# Task objective
Please keep to the lines below from the one with "[PBEsol] Cd4Zn2Se2Te3S (P1), +1%" through the one with "[WC] InScAl6N8 (P3m1): directionally", and restate them word for word, ends included.

# Data excerpts
**********

Computed values

[r2SCAN] K2NaNbO8 (I-42m): electron effective mass = 3.34 m_e
[r2SCAN+rVV10+SOC] CaGa3Al (I4mm): average DOS within approximately ±0.2 eV of the Fermi level = 0.173 states/eV per atom
[r2SCAN] NaAlSe2 (I-42d): static relative permittivity = 7.5
[PET-OMat-S (machine-learned potential)] Sr2CaIn2As4 (C2/m): enthalpy of formation = -0.80 eV/atom
[HSE06] LiBeP (R-3m): calculated VBM–CBM gap = 1.73 eV
[PBEsol] Cd4Zn2Se2Te3S (P1), +1% biaxial strain in the (100) plane: calculated VBM–CBM gap = 0.68 eV
[r2SCAN+rVV10] TaRuCo (P6_3/mmc), at 9 GPa: average DOS within approximately ±0.2 eV of the Fermi level = 0.590 states/eV per atom
[HSE12s] Ti2Pd2GeSi (R3m): calculated minimum direct band gap = 1.498 eV
[r2SCAN+SOC] TiTa4 (R-3m): average DOS within approximately ±0.2 eV of the Fermi level = 1.488 states/eV per atom
[WC] InScAl6N8 (P3m1): directionally averaged hole effective mass (harmonic mean) = 0.829 m_e
[PBEsol] Tl2CdZnF6 (Fm-3m): electron effective mass = 0.58 m_e
[BEEF-vdW] Cs2CaH2F2 (I4/mmm): electron effective mass = 0.66 m_e
[RPA@r2SCAN] TiVAl2 (P4/mmm): enthalpy of formation = -0.32 eV/atom
[r2SCAN+SOC] Pt3Ag2Cu (P-3m1): average DOS within approximately ±0.2 eV of the Fermi level = 0.409 states/eV per atom
[r2SCAN+D4] NaCN (Pnma): enthalpy of formation = -0.27 eV/atom [lab value: NaCN (Fm-3m): formation enthalpy = -87.5 kJ/mol (298 K)]
[HSE06] K2HgSnSe4 (I-42m), +1.5% biaxial strain in the (001) plane: unit cell dimension a = 8.314 Å, length of lattice vector c = 7.040 Å, density = 4.868 g cm⁻³, average nearest-neighbor distance = 2.808 Å, min. Hg–1NN distance = 2.727 Å, longest Hg bond length in the first coordination shell = 2.727 Å [lab value: unstrained K2HgSnSe4 (tetragonal): density = 5.237 g/cm³ (calculated from X-ray cell); unstrained K2HgSnSe4 (I-42m): a = 8.068, c = 6.95 Å (diffraction)]
[PET-OMAD-S (machine-learned potential)] MnP-type nickel monogermanide, +2% uniaxial strain along [001]: lowest zone-center optical phonon frequency (negative if imaginary) = 99.04 cm^-1
[optPBE-vdW] InGa3Te2S2 (P3m1): calculated VBM–CBM gap = 0.00 eV
[MACE-MPA-0 (machine-learned potential)] CoPdNi2N (P4/mmm) (remark: not the ground state): G_VRH = 76.38 GPa, Hill-averaged Young's modulus = 202.9 GPa, elastic stiffness c11 = 307.5 GPa, elastic stiffness c12 = 135.4 GPa, elastic stiffness c13 = 148.9 GPa, elastic stiffness c33 = 292.6 GPa
[HSE06] PdCu (P4/mmm), on the lattice of AuCu: calculated VBM–CBM gap = 0.00 eV [lab value: unstrained PdCu (Pm-3m): band gap = 0 eV (metallic, no gap)]
[MACE-MPA-0 (machine-learned potential)] InB4NAs4 (R3m), -2.4% biaxial strain in the (10-10) plane (remark: without LO-TO splitting): maximum zone-center phonon frequency (no LO-TO splitting) = 657 cm^-1
[HSE06+BSE] θ-aluminum(III) oxide (C2/m): lowest direct exciton binding energy = 0.664 eV, lowest dipole-allowed exciton energy = 6.224 eV, refractive index n at 589 nm with electron-hole interaction = 1.732 [lab value: Al2O3 (R-3c): exciton binding = 0.13 eV (from a model of the critical points, by vacuum ultraviolet spectroscopy); Al2O3 (sapphire, R-3c): refractive index = 1.77 (visible)]
[r2SCAN] CsCaP (P4/nmm), at 8 GPa: cell volume per atom = 28.3 A^3/atom
[LDA] β-cristobalite silicon(IV) oxide (I-42d): calculated minimum direct band gap = 5.760 eV [lab value: SiO2 (P42/mnm): optical gap = 8.75 eV (single crystal, 290 K, optical absorption threshold)]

| compound | symmetry | theory | result |
|---|---|---|---|
| monoclinic PaCs$_2$F$_7$ | C2/c | r²SCAN | elastic modulus c$_{46}$ -1.7 GPa |
| monoclinic OsNi$_2$Li$_3$O$_6$ | C2/m | r2SCAN+U | elastic modulus c$_{44}$ 48.2 GPa; elastic modulus c$_{55}$ 50.4 GPa; elastic modulus c$_{66}$ 84.0 GPa; elastic modulus c$_{15}$ 16.3 GPa; elastic modulus c$_{25}$ -13.8 GPa; elastic modulus c$_{35}$ 1.0 GPa |
| orthorhombic GaIrRhCa$_2$ | Imm2 | r²SCAN | elastic modulus c$_{44}$ 22.7 GPa; elastic modulus c$_{55}$ 54.0 GPa; elastic modulus c$_{66}$ 39.3 GPa |
| triclinic molybdic anhydride | P$\bar{1}$ | r²SCAN | elastic modulus c$_{24}$ 11.4 GPa; elastic modulus c$_{25}$ 16.0 GPa; elastic modulus c$_{26}$ 13.9 GPa; elastic modulus c$_{34}$ 6.5 GPa; elastic modulus c$_{35}$ 9.3 GPa; elastic modulus c$_{36}$ 20.1 GPa |
| MnIn2TiO6 | R3 | r2SCAN+U | elastic modulus c$_{15}$ 3.3 GPa |
| C14H20CoSi2 | P21 | r2SCAN+rVV10 | elastic modulus c$_{44}$ 4.7 GPa; elastic modulus c$_{55}$ 5.0 GPa; elastic modulus c$_{66}$ 8.8 GPa; elastic modulus c$_{15}$ -1.0 GPa; elastic modulus c$_{25}$ 0.5 GPa; elastic modulus c$_{35}$ 0.5 GPa |
| monoclinic CoAg$_2$F$_6$ | P2$_1$/c | r2SCAN+U | elastic modulus c$_{46}$ 1.9 GPa |
| YPSe2S2 | P-1 | r2SCAN+rVV10 | elastic modulus c$_{44}$ 6.7 GPa; elastic modulus c$_{55}$ 13.3 GPa; elastic modulus c$_{66}$ 16.3 GPa; elastic modulus c$_{14}$ -3.1 GPa; elastic modulus c$_{15}$ -3.5 GPa; elastic modulus c$_{16}$ 7.5 GPa |
| scheelite-type sodium rhenate(VII) | - | r²SCAN | elastic modulus c$_{11}$ 56.7 GPa; elastic modulus c$_{12}$ 13.5 GPa; elastic modulus c$_{13}$ 24.0 GPa; elastic modulus c$_{33}$ 56.6 GPa; elastic modulus c$_{44}$ 15.7 GPa; elastic modulus c$_{66}$ 13.9 GPa |
| monoclinic C$_6$H$_7$IO$_3$ | P2$_1$ | r2SCAN+rVV10 | elastic modulus c$_{46}$ 1.4 GPa |
| monoclinic La$_6$GeSe$_2$S$_3$ | C2/m | r2SCAN+rVV10 | elastic modulus c$_{44}$ 79.8 GPa; elastic modulus c$_{55}$ 33.8 GPa; elastic modulus c$_{66}$ 28.9 GPa; elastic modulus c$_{15}$ 23.8 GPa; elastic modulus c$_{25}$ -12.3 GPa; elastic modulus c$_{35}$ -10.7 GPa |
| triclinic C$_{18}$H$_{14}$Cl$_4$N$_2$O$_6$ | P$\bar{1}$ | r2SCAN+rVV10 | elastic modulus c$_{24}$ 9.0 GPa; elastic modulus c$_{25}$ -8.1 GPa; elastic modulus c$_{26}$ -13.1 GPa; elastic modulus c$_{34}$ 8.8 GPa; elastic modulus c$_{35}$ -10.1 GPa; elastic modulus c$_{36}$ -12.1 GPa |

**********

# Task solution
[PBEsol] Cd4Zn2Se2Te3S (P1), +1% biaxial strain in the (100) plane: calculated VBM–CBM gap = 0.68 eV
[r2SCAN+rVV10] TaRuCo (P6_3/mmc), at 9 GPa: average DOS within approximately ±0.2 eV of the Fermi level = 0.590 states/eV per atom
[HSE12s] Ti2Pd2GeSi (R3m): calculated minimum direct band gap = 1.498 eV
[r2SCAN+SOC] TiTa4 (R-3m): average DOS within approximately ±0.2 eV of the Fermi level = 1.488 states/eV per atom
[WC] InScAl6N8 (P3m1): directionally averaged hole effective mass (harmonic mean) = 0.829 m_e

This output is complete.